AI agents don’t have the same sense. They execute tasks with laser precision, acting without hesitation and treating any access as a given. This makes them incredibly powerful assistants, but if the right guardrails aren’t in place, it can lead to inaccurate outputs, exposed sensitive data, or even breaches.

Balancing risk with reward

In risk-averse sectors like manufacturing and logistics, letting AI agents loose on their data can feel like too large a risk. Many factories have spent the past decade deciding whether to integrate data across shop-floor systems and back-end IT infrastructure, let alone entrusting it to autonomous agents.

When it comes to agentic AI, firms can’t afford to be over-cautious. The gains on offer – from faster workflows to lower costs and improved insights – are too significant to ignore. If they can’t keep up, organisations will be leapfrogged by the competition. Every new technology carries risk as well as reward. An IT leader’s job is to drive innovation and unlock those benefits with the right controls in place, not avoid it.

A controlled approach to data access

To reap the rewards of agentic AI without the risk, organisations must grant it access to their data on a need-to-know basis, only giving agents what they need to function. This least-privilege approach will keep the impact as small as possible if something does go wrong.

To support this, organisations must focus on building a single source of truth for their AI. Teams need a central hub that they can use to track every agent’s permissions, performance, and behaviour. They should be able to see every agent at a glance, understand in real-time what systems and APIs they are interacting with, and determine which datasets they are accessing, so they can course correct when required.

 

This hub should also enforce tight governance and security controls. Access policies can be enforced to ensure data pipelines are secured and AI agents adhere to the same privacy guidelines as their human counterparts. Low-code integration tools are essential to this capability, offering standardised templates and natural language prompts that teams can use to create secure, compliant, and effective AI agents from the outset.

Building trust in AI

Ultimately, the speed of innovation is determined by the speed of trust. If business leaders can’t trust AI agents, they will not deploy them at scale – no matter how capable they are. And the truth is agentic AI is already capable of so much more than it’s being used for.

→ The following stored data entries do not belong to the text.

Computed values

Formula	Space group	System	Theory	Remark	Result	lab value
Mg2YSbO6	R3	+1.2% shear strain between [0001] and [1-100]	LDA	-	calculated minimum direct band gap 3.752 eV	-
cubic AgRa2ReO6	#225	-	HSE06	-	calculated minimum direct band gap 2.535 eV	-
tetragonal Bi2O2Se	#139	-	HSE06	-	calculated minimum direct band gap 2.186 eV; harmonic average of the effective mass of holes over crystal directions 0.457 m_e	hole mass 2.41 m_e (single crystal, longitudinal, ARPES)
WMo2S6	-	two-dimensional (2D) nanosheet, in-plane strain: +3%, biaxial	HSE06	-	calculated minimum direct band gap 1.441 eV; harmonic average of the effective mass of holes over crystal directions 2.028 m_e; total energy per atom referenced to zero strain 29.10 meV/atom; mean in-plane stress (σxx + σyy)/2 (negative in compression) 5.092 N/m	-
triclinic Cu3AgHf2S4Se2	#1	-	LC-ωPBE	-	calculated minimum direct band gap 6.453 eV	-
monoclinic ordered MoS0.5Te0.75Se0.75	#6	-	r2SCAN+rVV10	-	calculated minimum direct band gap 1.156 eV	-
rhombohedral GeZrO3	#160	-	GW (G0W0@HSE06)	-	calculated minimum direct band gap 5.472 eV	-
rhombohedral CaSn4Se5	#166	sheared by +1.2% between the [0001] and [11-20] axes	AM05	doubtful: the gap is so narrow that the bands may be crossed or inverted	calculated minimum direct band gap 0.046 eV	-
hexagonal BiTeF	#186	-	HSE06+D3(BJ)	-	calculated minimum direct band gap 1.919 eV; harmonic average of the effective mass of holes over crystal directions 0.359 m_e	-
SrZnF4	I41/a	+1.5% biaxial strain in the (100) plane	GGA-PBEsol	-	calculated minimum direct band gap 5.071 eV	-
ordered SnSe0.5Te0.5	-	two-dimensional (2D) nanosheet, in-plane strain: -1%, biaxial	r²SCAN	-	calculated minimum direct band gap 1.098 eV	-
Cs2SnPbSe6	P1	+2% biaxial strain in the (001) plane	MN15	-	calculated minimum direct band gap 2.646 eV	-
orthorhombic Cs2PtTe2	#71	-	DD-r2SCANH	-	calculated minimum direct band gap 2.549 eV	-
monoclinic GeH4	#15	-	GW (G0W0@HSE06)	-	calculated minimum direct band gap 3.636 eV; optical transition energy (median) 7.434 eV	-
tetragonal NaLaTi2O6	#123	-	rev-vdW-DF2	-	calculated minimum direct band gap 2.156 eV	-
orthorhombic Cs4Au2PBi	#38	in the Cs4Ag2PBi lattice	r²SCAN	-	calculated minimum direct band gap 1.306 eV	-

To unlock its potential, organisations need to build their confidence in AI. This can only be achieved by seeing more proven deployments and public success stories. At the moment, no one wants to go out into the world with a previously unexplored agentic AI use case and see things go wrong. To overcome these concerns, organisations should focus on small wins and simple use cases to demonstrate the value of agentic AI. This will help to win over hearts and minds across the organisation and increase adoption.

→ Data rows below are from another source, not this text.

[DFT-r2SCAN] V3NbTa2C3 [P3m1] (remark: doubtful: the average over energy may be far from the value at the Fermi level itself, and can even change the other way): DOS near EF (about ±0.2 eV) = 0.346 states/eV per atom
[WC] W4MoTa3 [P4/mmm]: DOS near EF (about ±0.2 eV) = 0.497 states/eV per atom
[AM05] Ti4CN [I-4m2]: DOS near EF (about ±0.2 eV) = 0.542 states/eV per atom
[HISS] Nb2In [I4/mmm]: DOS near EF (about ±0.2 eV) = 0.497 states/eV per atom, average vF = 5.195 10⁵ m/s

gaseous BF2Br, name: bromodifluoroborane; ωB97X-D3(BJ); stockholder (Hirshfeld) charge on B 0.32 e; charge on each fluorine atom by Hirshfeld partitioning -0.14 e; stockholder (Hirshfeld) charge on Br -0.04 e
gaseous BH2⁻, triplet, anion of: boron dihydride; ωB97X-D3(BJ) (remark: a ground state's spin is unsure); stockholder (Hirshfeld) charge on B -0.68 e; charge on each hydrogen atom by Hirshfeld partitioning -0.16 e; net Hirshfeld spin population at the B site 1.74; Hirshfeld atomic spin population of each H 0.13
gaseous BCl2(NSi2H6)⁺, doublet, cation of: dichloro(disilylamino)borane; ωB97X-D3(BJ); stockholder (Hirshfeld) charge on B 0.22 e; charge on each chlorine atom by Hirshfeld partitioning 0.07 e; Hirshfeld charge on the disilylamido ligand 0.65 e; net Hirshfeld spin population at the B site 0.03; Hirshfeld atomic spin population of each Cl 0.05; Hirshfeld spin population on the disilylamido ligand 0.87
gaseous B(CF3)Cl2, name: dichloro(trifluoromethyl)borane; ωB97X-D3(BJ); stockholder (Hirshfeld) charge on B 0.15 e; total Hirshfeld charge of the CF₃ fragment -0.12 e; charge on each chlorine atom by Hirshfeld partitioning -0.02 e
gaseous BF3(thf)⁺, doublet, in loosely held pieces, cation of: trifluoro(tetrahydrofuran)boron; ωB97X-D3(BJ); stockholder (Hirshfeld) charge on B 0.45 e; lowest Hirshfeld partial charge on any F atom -0.14 e; most positive Hirshfeld charge on a single F atom -0.11 e; net Hirshfeld spin population at the B site 0.00; Hirshfeld atomic spin population of each F 0.00
gaseous BEtCl⁺, singlet, cation of: chloro(ethyl)boron; ωB97X-D3(BJ); stockholder (Hirshfeld) charge on B 0.45 e; charge on the ethyl moiety from Hirshfeld population analysis 0.28 e; stockholder (Hirshfeld) charge on Cl 0.27 e
gaseous BFBr2, name: dibromofluoroborane; ωB97X-D3(BJ); stockholder (Hirshfeld) charge on B 0.20 e; stockholder (Hirshfeld) charge on F -0.13 e; charge on each bromine atom by Hirshfeld partitioning -0.04 e
gaseous BOCl⁻, doublet, anion of: chlorooxoboron; ωB97X-D3(BJ); stockholder (Hirshfeld) charge on B -0.11 e; stockholder (Hirshfeld) charge on O -0.53 e; stockholder (Hirshfeld) charge on Cl -0.36 e; net Hirshfeld spin population at the B site 0.68; net Hirshfeld spin population at the O site 0.11; net Hirshfeld spin population at the Cl site 0.21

According to r2SCAN+rVV10, monoclinic FeNbO₄ (space group #12) has a shear modulus of 60 GPa and a Young's modulus of 162 GPa.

Balancing innovation with oversight

With a mature AI, API and data management strategy in place, even the most risk-averse industries can benefit from agentic AI without compromising on security, compliance, or control.

By unifying data, connecting systems, and supervising AI agents holistically, organisations can enforce privacy rules and limit the chances of errors creeping into outputs. Focusing their early efforts on smaller use cases that can deliver quick wins will help them to reap the efficiency gains of agentic AI and then realise them at scale as their confidence grows.